I am loath to pass judgement on any one reporter. There are a lot of complicated factors that go into drawing up your question. You want to have the president say something substantive. You hopefully make some news. You want to expand the spectrum of topics under public discussion. But I couldn’t help but think how less interesting and less impactful this press conference was from previous Biden town halls. These questions today were not the questions that nurses in ERs care about, or teachers worrying about going back into the classroom, or single moms juggling childcare and doctor’s bills. These were not the questions that those who are worried about a more active wildfire season, or student debt, or historical injustices around race care about.
It seemed at times you could see the frustration on the president’s face. “Really, this is what you harangued me for weeks about holding a press conference, this is what it was all about,” he seemed to be saying. Don’t get me wrong, the president does deserve a lot of hard questions and scrutiny, including on what is happening on the border. But those questions should be about answering human needs, not winning points on Twitter or cable news. We need oversight, not gotcha, dialogue not sound bites, understanding not sloganeering.

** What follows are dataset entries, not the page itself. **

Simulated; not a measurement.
{"formula": "La2Hf2O7", "space_group": "Fd-3m", "property": "relaxed structure and formation energy", "method": {"name": "r²SCAN", "program": "dft", "known_error": "On oxides and halides in our tests, it missed measured formation enthalpies by 0.07 eV per atom and volumes by 1% on average. Its competing phases and elements may have used one too. Put on one zero, their energies agreed within 0.13 meV per atom in nine of ten, but about one magnetic run in fifty ended in another state."}, "notes": ["A learned potential took the relaxation's first steps, and DFT finished it. No distortion of lower symmetry was looked for, except any that an order of spins or orbitals brings, so the crystal may be unstable against one.", "The values with spin–orbit coupling rest on a further run, with no atom moved. All the others leave it out.", "The hull is built from a list of measured and predicted phases of these elements, in the same method. Most of those were relaxed by a learned potential and then loosely by DFT, which in a few left the potential's cell as it was.", "In our tests the cohesive energies of 22 transition metals missed by 0.4 eV per atom on average, and a compound carries its elements' errors in proportion.", "A label such as O1 counts that element's sites, in the structure's order.", "The formation energy is relative to double hcp La, hcp Hf and O₂ molecules.", "The relaxed crystal is itself among the listed phases, one from the Materials Project.", "The gap in r²SCAN is typically 20 to 30% too narrow, by our tests."], "structure": {"origin_choice": 2, "cell": {"a": 10.773}, "sites": [["La", "16c", 0, 0, 0], ["Hf", "16d", 0.5, 0.5, 0.5], ["O", "8a", 0.125, 0.125, 0.125], ["O", "48f", 0.42, 0.125, 0.125]], "relaxed_in": "r²SCAN", "before_relaxation": {"source": "a calculated one from the Materials Project", "space_group": "Fd-3m", "origin_choice": 2, "cell": {"a": 10.739}, "sites": [["La", "16c", 0, 0, 0], ["Hf", "16d", 0.5, 0.5, 0.5], ["O", "8a", 0.125, 0.125, 0.125], ["O", "48f", 0.4205, 0.125, 0.125]]}}, "values": {"formation_energy_eV_per_atom": -3.848, "energy_above_hull_meV_per_atom": 0, "cohesive_energy_eV_per_atom": 7.53, "band_gap_eV": 4.76, "gap_is_direct": false, "least_direct_gap_eV": 4.84, "density_g_per_cm3": 7.93, "volume_Å3_per_atom": 14.21, "magnetic_order": "none", "formation_energy_with_spin_orbit_eV_per_atom": -3.846, "band_gap_with_spin_orbit_eV": 4.7, "least_direct_gap_with_spin_orbit_eV": 4.84, "dimensions_of_bonding": 3, "is_polar": false, "nearest_neighbours_Å": {"Hf–O": 2.09, "La–O": 2.33}, "neighbours": {"La": "8 O (2 at 2.33 and 6 at 2.64 Å, the nearest two 180° apart)", "Hf": "6 O at 2.09 Å [HfO₆ octahedron, angles 83 to 97°]", "O1": "4 La at 2.33 Å", "O2": "2 Hf at 2.09 Å (131° apart) and 2 La at 2.64 Å"}, "shortest_distances_of_other_pairs_Å": {"La–La": 3.81, "La–Hf": 3.81, "Hf–Hf": 3.81}, "lowest_mixture_of_other_formulas": [{"formula": "La2HfO5", "space_group": "Pnma", "share_of_atoms": 0.727, "formation_energy_eV_per_atom": -3.769, "structure_is_from": "the Materials Project"}, {"formula": "HfO2", "space_group": "P2_1/c", "share_of_atoms": 0.273, "formation_energy_eV_per_atom": -3.802, "structure_is_from": "the Materials Project"}], "energy_above_that_mixture_meV_per_atom": -70}, "measured": ["The measured melting point is 2633 K, by thermal arrest on cooling (Maram et al., Scientific Reports, 2018).", "The measured heat capacity is 20.85 J/(K·mol of atoms), at 298.15 K, by adiabatic calorimetry (from the paper “Calorimetric Study of the La₂Hf₂O₇ Heat Capacity in the Range 57–302 K”).", "The measured standard entropy is 22.45 J/(K·mol of atoms), at 298.15 K, by adiabatic calorimetry (from the paper “Calorimetric Study of the La₂Hf₂O₇ Heat Capacity in the Range 57–302 K”).", "Measured on La2Hf2O7 (Fd-3m): band gap 5.6 eV (film, photoconductivity).", "Measured: density 7.84 g/cm³ (pyrochlore).", "Measured on La2Hf2O7 (pyrochlore, Fd-3m): optical gap 5.55 eV (film, indirect, annealed at 950 C, transmittance Tauc plot)."], "notes_on_the_results": {"notes": ["Through its 8 O, La shares edges with 6 La and 6 Hf. Through its 6 O, Hf shares edges with 6 La, and corners with 6 Hf (Hf–O–Hf 131°).", "Learned potentials relaxed some other structures of this formula and put them higher, and DFT didn't calculate them, so one may still be lower. Of those with another symmetry than this one, the nearest are in space groups P2_1 and Cmc2_1, and are estimated to lie about 40 and 65 meV per atom higher.", "No moments survive from a start with parallel spins.", "The band gap is indirect, from Γ to a point near k = (0.89, 0, 0). The least direct gap lies at a point near k = (0.89, 0, 0). Here k is in the reciprocal axes of the conventional cell."]}, "run_times": {"relaxation_and_ground_state": ["The learned potential PET-MAD, first guess at the structure, which DFT may not use (22 atoms): 8 s on 4 vCPUs (AMD EPYC).", "r²SCAN single point, 3 runs (22 atoms): from 7 s (3×3×3 k-mesh) to 32 s (5×5×5 k-mesh) on 4 vCPUs, summing to 50 s.", "r²SCAN relaxation (22 atoms, 3×3×3 k-mesh, 5 steps): 10 s on 4 vCPUs (Intel Xeon Platinum 8488C).", "r²SCAN single point with band energies, 3 runs (22 atoms, 3×3×3 k-mesh): from 8 s (bands at 5 k-points) to 15 s (bands at 21 k-points) on 4 vCPUs (AMD EPYC), summing to 31 s.", "r²SCAN+SOC single point with band energies (22 atoms, 3×3×3 k-mesh, bands at 8 k-points): 14 s on 16 vCPUs (AMD EPYC).", "Together these used 10 vCPU-minutes."]}}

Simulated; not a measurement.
{"formula": "Tl4Y3NpS8", "space_group": "R-3m", "property": "altermagnetism and spin splitting", "method": {"name": "r²SCAN+rVV10", "program": "dft", "known_error": "Its classing of a given order agreed with a second analysis for all 137 antiferromagnets in our tests, so it is as sure as the calculated order and structure."}, "notes": ["These values belong to the calculated collinear order, which may well not be the real one, and another order would have others.", "The values leave out spin–orbit coupling.", "The remaining notes are on the crystal's structure and ground state.", "A partly filled 5f shell has several states in r²SCAN, and a calculation can end in one that is up to 0.1 eV per atom above the lowest, with another gap and another ranking of the magnetic orders.", "The moments on neptunium are the spins alone, without the orbital moment, which opposes the spin and is usually as large or larger. The real moments on neptunium, and their order, may be quite different, or they may vanish.", "r²SCAN puts the filled 5f levels of neptunium too high and the empty ones too low, so the real gap may be much wider than r²SCAN's.", "With spin–orbit coupling a gap in r²SCAN+rVV10 is usually too narrow, so it needn't be nearer the real one than the gap without.", "r²SCAN+rVV10 can choose the wrong magnetic order, or give one to a crystal that really has none."], "caution": "The crystal's structure or ground state is in some doubt; see the notes after the results.", "values": {"is_altermagnet": false, "largest_spin_moment_within_a_sphere_μB": 3.58}, "structure": {"cell": {"a": 8.053, "c": 22.311}, "sites": [["Tl", "3a", 0, 0, 0], ["Tl", "9e", 0.5, 0, 0], ["Y", "9d", 0.5, 0, 0.5], ["Np", "3b", 0, 0, 0.5], ["S", "6c", 0, 0, 0.2332], ["S", "18h", 0.164, 0.836, 0.0996]], "relaxed_in": "r²SCAN+rVV10", "starting_structure": "a calculated one from the Alexandria database"}, "ground_state": {"method": "r²SCAN+rVV10", "program": "dft", "energy_above_hull_meV_per_atom": 4, "magnetic_order": "antiferromagnetic"}, "notes_on_the_results": {"notes": ["In the calculated order, spins are opposed in 2/3 of the Np–Np pairs at 8.05 Å and in 1/3 at 8.77 Å. The real crystal's pattern can be another.", "It isn't an altermagnet, since a translation takes one spin's atoms to the other's, which makes the two spins' bands the same at every k-point. None of the orders that were searched is one.", "The remaining notes are on the crystal's structure and ground state.", "The ground state's band edges weren't searched for again with spin–orbit coupling, so its gap with that may be too wide."]}}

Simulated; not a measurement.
{"step": "TiI3* → TiI2* + I*", "face": "C49-TiSi₂(021)", "about": "Part of a network of reactions for the thermal atomic layer deposition of TiSi2 on itself. The slab was cut from the crystal at rev-vdW-DF2's lattice (a = 3.537, b = 13.585, c = 3.572 Å), and is 8.6 Å thick, with its lowest 56% of atoms held and Si outermost. In rev-vdW-DF2 it had the lowest surface energy, by only 0.1%, of 34 endings of 9 low-index faces that aren't polar, each in its smallest cell, at chemical potentials midway between those of the film's equilibria with its two neighbouring solids. In rev-vdW-DF2's tests of this slab with Cl, CO and an adatom, a finer k-mesh than the energies' moved an energy of adsorption by up to 0.010 eV (0.7%), a wider cell (where the site was the same) by 0.01 eV (0.8%), and more held layers by 0.04 eV (3.3%), where the percentages are of those energies' mean size. By rev-vdW-DF2's static energies this ending would take up more Si even at the film's Si-poor limit, so a lone fragment here binds to a face that would probably be partly covered. The solid TiSi2 of a cycle's reactions is the usual form, against which this one's static energy is -0.015 eV an atom in rev-vdW-DF2. The film is taken to be this form of the crystal, though it may grow in another, or be amorphous.", "method": "Plane-wave PAW DFT in our DFT code. rev-vdW-DF2 made the structures and vibrations, from starts that learned potentials proposed, and r²SCAN+rVV10, optB88-vdW and RPBE are single points on those structures. optB88-vdW is close kin to rev-vdW-DF2, so their agreement shows little, and RPBE has no dispersion, so it binds large fragments too weakly. A star marks what is adsorbed. Each fragment is alone in its cell on a clean face, where a film that grows is crowded and rough. Energies are electronic, with no zero-point energy unless they say so. The slab is Ti30Si60, with its lowest 50 atoms held, in a cell of 1.36 nm² by 25 Å, with a dipole correction. Its k-mesh is 2×2 shifted for structures and 3×3 for energies, which are extrapolated from a Gaussian smearing of 0.2 eV. Each energy had a search for lower electronic states. rev-vdW-DF2's also tested for a magnet, and the other methods have spin only where it found one. Reactants and products are each at their lowest found, and apart, from runs that aren't among those timed here. Atoms count as bonded within 1.22 times the sum of their covalent radii plus 0.1 Å, and hollows of different stacking aren't told apart.", "search": "The learned potential PET-MAD began 18 scans and 40 guesses with the bonds half made, and refined the lowest, which it also tried at 24 other places. Another learned potential climbed from 32 copies of the lowest tops. DFT tried 3 of the lowest paths, and a lower one may exist. Moves between sites and conformers are taken to be faster than the step. One calculator jumped between all these structures, which is the likely cause of any warning on its trajectory's energy.", "known_errors": ["Against 15 barriers of small molecules on Ru, Rh, Ir and NiAl, derived from measurements (three are those of functionals that match molecular beams, one of them RPBE), the mean absolute error was 0.41 eV (46% of the mean size) in rev-vdW-DF2, 0.50 (55%) in r²SCAN+rVV10, 0.35 (39%) in optB88-vdW and 0.16 (18%) in RPBE. On average rev-vdW-DF2 put the 7 from the gas 0.56 eV (77%) too low, the 5 splittings on the surface 0.29 eV (31%) too low and the 3 recombinations 0.28 eV (22%) too high. In rev-vdW-DF2, 29 differences between them of over 0.2 eV (0.87 on average) were 58% off, and 86% had the right sign. So rev-vdW-DF2 missed our pass mark (0.2 eV and 25%, with differences under 50% off and 85% right in sign). RPBE met it. Trends between faces are barely tested. No measured case had a halogen, a precursor or a large ligand, or was on Mo or a silicide.", "In all 26 whole reactions that were checked against tabulated enthalpies (of metal halides, carbonyls and RuO₄), all four methods put the way from the gaseous precursor to the film too far uphill, by a mean 1.6 to 1.9 eV a molecule (47% to 57% of the mean size). Their spread doesn't show this error, and how it's shared among the steps is unknown.", "A random 162 steps were searched again on PET-MAD alone, about three times as hard and from another seed. In rev-vdW-DF2 its top was over 0.1 eV lower (about 14% of a typical barrier) in 24, and that much higher in 11. Only 10 of the lower ones were converged saddles that lead to the products, and those were at most 0.5 eV lower.", "As a test of the program alone, VASP made r²SCAN+rVV10 single points on the same structures for 83 steps of smaller fragments without spin. Its barriers differed from our DFT code's by a mean 0.003 eV (0.5% of their mean size), and by at most 0.01."], "outcome": "The top is a saddle that was converged on DFT's forces, with a negative curvature along its mode. DFT relaxations from its two sides gave the structures before and after it.", "top_above_the_reactants_eV": {"rev-vdW-DF2": 0.24, "r²SCAN+rVV10": 0.29, "optB88-vdW": 0.24, "RPBE": 0.18, "range": "0.11 eV, 46% of their mean size (0.05 eV without RPBE)"}, "reaction_energy_eV": {"rev-vdW-DF2": -0.39, "r²SCAN+rVV10": -0.5, "optB88-vdW": -0.39, "RPBE": -0.57, "range": "0.18 eV, 39% of their mean size (0.11 eV without RPBE)", "signs": "agree"}, "rates": {"about": "By transition-state theory, at kT/h over the highest in free energy of the top and the two sides, with no tunnelling, diffusion or count of equivalent paths. Where two fragments meet, a constant is per site, and is to be multiplied by both coverages. The adsorbate's atoms vibrate harmonically on a rigid slab, with imaginary modes and those under 50 cm⁻¹ raised to that, which understates the entropy of what is loosely bound.", "°C": [200, 300, 400], "forward": {"rev-vdW-DF2_zero_point_change_to_the_top_eV": -0.01, "rev-vdW-DF2_prefactor_over_the_top_at_300_°C_per_s": "2.6e+12", "log10_rate_constant_per_s": {"rev-vdW-DF2": [9.9, 10.4, 10.7], "r²SCAN+rVV10": [9.4, 10.0, 10.3], "optB88-vdW": [10.0, 10.4, 10.7], "RPBE": [10.6, 10.9, 11.1], "range": [1.2, 0.9, 0.8], "range_without_RPBE": [0.6, 0.4, 0.4]}}, "backward": {"rev-vdW-DF2_zero_point_change_to_the_top_eV": -0.01, "rev-vdW-DF2_prefactor_over_the_top_at_300_°C_per_s": "3.2e+12", "log10_rate_constant_per_s": {"rev-vdW-DF2": [5.9, 7.1, 7.9], "r²SCAN+rVV10": [4.2, 5.7, 6.7], "optB88-vdW": [5.9, 7.1, 7.9], "RPBE": [4.6, 6.0, 7.0], "range": [1.7, 1.4, 1.2], "range_without_RPBE": [1.7, 1.4, 1.2]}}}, "in_rev-vdW-DF2": {"apart": {"TiI3*": "Ti to 3 Si and 3 Ti; I to 1 Ti (×3)", "TiI2*": "Ti to 4 Si and 2 Ti; I to 1 Ti; I to 1 Si", "I*": "I to 1 Si and 1 Ti"}, "along_the_path": {"before": {"eV_against_the_top_on_the_structures_mesh": -0.24, "parting_Ti1–I3_Å": 2.79, "bonded": "Ti to 3 Si and 3 Ti; I to 1 Ti (×3)"}, "top": {"eV_against_the_top_on_the_structures_mesh": 0.0, "parting_Ti1–I3_Å": 3.08, "bonded": "Ti to 4 Si and 2 Ti; I to 1 Si and 1 Ti; I to 1 Ti"}, "after": {"eV_against_the_top_on_the_structures_mesh": -0.44, "parting_Ti1–I3_Å": 3.93, "bonded": "Ti to 4 Si and 2 Ti; I to 1 Si and 2 Ti; I to 1 Ti"}}, "at_the_top": {"bonds_to_the_slab_Å": {"Ti1–Si(s)": [2.48, 2.54, 2.65, 3.11], "Ti1–Ti(s)": [2.89, 3.02], "I3–Ti(s)": [2.94], "I3–Si(s)": [2.95], "I4–Ti(s)": [3.15]}, "own_bonds_Å": {"Ti1–I2": 2.75, "Ti1–I3": 3.08, "Ti1–I4": 2.83}, "bader_charge_e": -0.05, "bader_charges_e": {"Ti1": 1.22, "I2": -0.47, "I3": -0.39, "I4": -0.41}, "work_function_eV": {"clean": 4.95, "with_it": 5.07}, "d_band_centre_of_the_bonded_atoms_when_clean_eV": 1.01, "largest_move_of_a_slab_atom_Å": 0.28, "wavenumbers_cm-1": "36i 23 34 54 56 61 81 90 95 172 191 250", "structure_Å": "Ti1 0.00 0.00 0.74; I2 1.82 0.53 2.72; I3 -1.36 2.60 1.68; I4 -1.60 -1.98 1.98; Si(s) -0.13 -0.31 -1.89; Ti(s) -0.33 2.24 -1.05; Ti(s) 2.41 -0.13 -1.08; Si(s) -2.19 0.28 -0.40; Si(s) 0.83 -2.16 -0.31; Si(s) 2.06 2.22 0.04; Si(s) -0.34 4.82 0.04; Ti(s) -1.84 -2.30 -1.15"}}, "run_times": ["a search for a fragment's poses with the learned potential PET-MAD (94 atoms): 789 s on 16 vCPUs (Intel Xeon).", "a search for a step's saddles with the learned potential PET-MAD (94 atoms): 834 s on 16 vCPUs (Intel Xeon).", "rev-vdW-DF2 search for a saddle and its ends in our DFT code, with the learned potential PET-MAD choosing the steps, 2 runs (94 atoms): 890 to 1,563 s each on 16 vCPUs (AMD EPYC, Intel Xeon).", "rev-vdW-DF2 relaxation of a slab in our DFT code (90 atoms): 52 s on 16 vCPUs (Intel Xeon).", "rev-vdW-DF2 single point on a slab in our DFT code, with a search for lower electronic states, 3 runs (90 to 94 atoms): 31 to 283 s each on 16 vCPUs (AMD EPYC, Intel Xeon).", "r²SCAN+rVV10 single point on a slab in our DFT code, with a search for lower electronic states, 2 runs (90 to 94 atoms): 119 to 159 s each on 16 vCPUs (AMD EPYC).", "optB88-vdW single point on a slab in our DFT code, with a search for lower electronic states, 2 runs (90 to 94 atoms): 33 to 85 s each on 16 vCPUs (AMD EPYC, Intel Xeon).", "RPBE single point on a slab in our DFT code, with a search for lower electronic states, 2 runs (90 to 94 atoms): 44 to 135 s each on 16 vCPUs (AMD EPYC, Intel Xeon).", "searches for saddles and their ends with a learned potential, and not DFT (94 atoms): 10 s on one shared H100.", "rev-vdW-DF2 force constants of an adsorbate by finite differences in our DFT code (94 atoms): 301 s on 16 vCPUs (AMD EPYC)."]}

The president should be pressed on the concerns of the people, and that means talking to the people, all across the country. From the South Bronx to the reservations of Arizona, from the old steel towns of the Midwest to the tech communities along the Pacific, from Black farmers to immigrant shopkeepers, from every corner and demographic of this great nation, people are facing challenges, and worries, and insecurities. They have questions that deserve answers and the president should have to speak to them. Today, it seemed he was mainly being asked to speak to the bookers on cable news.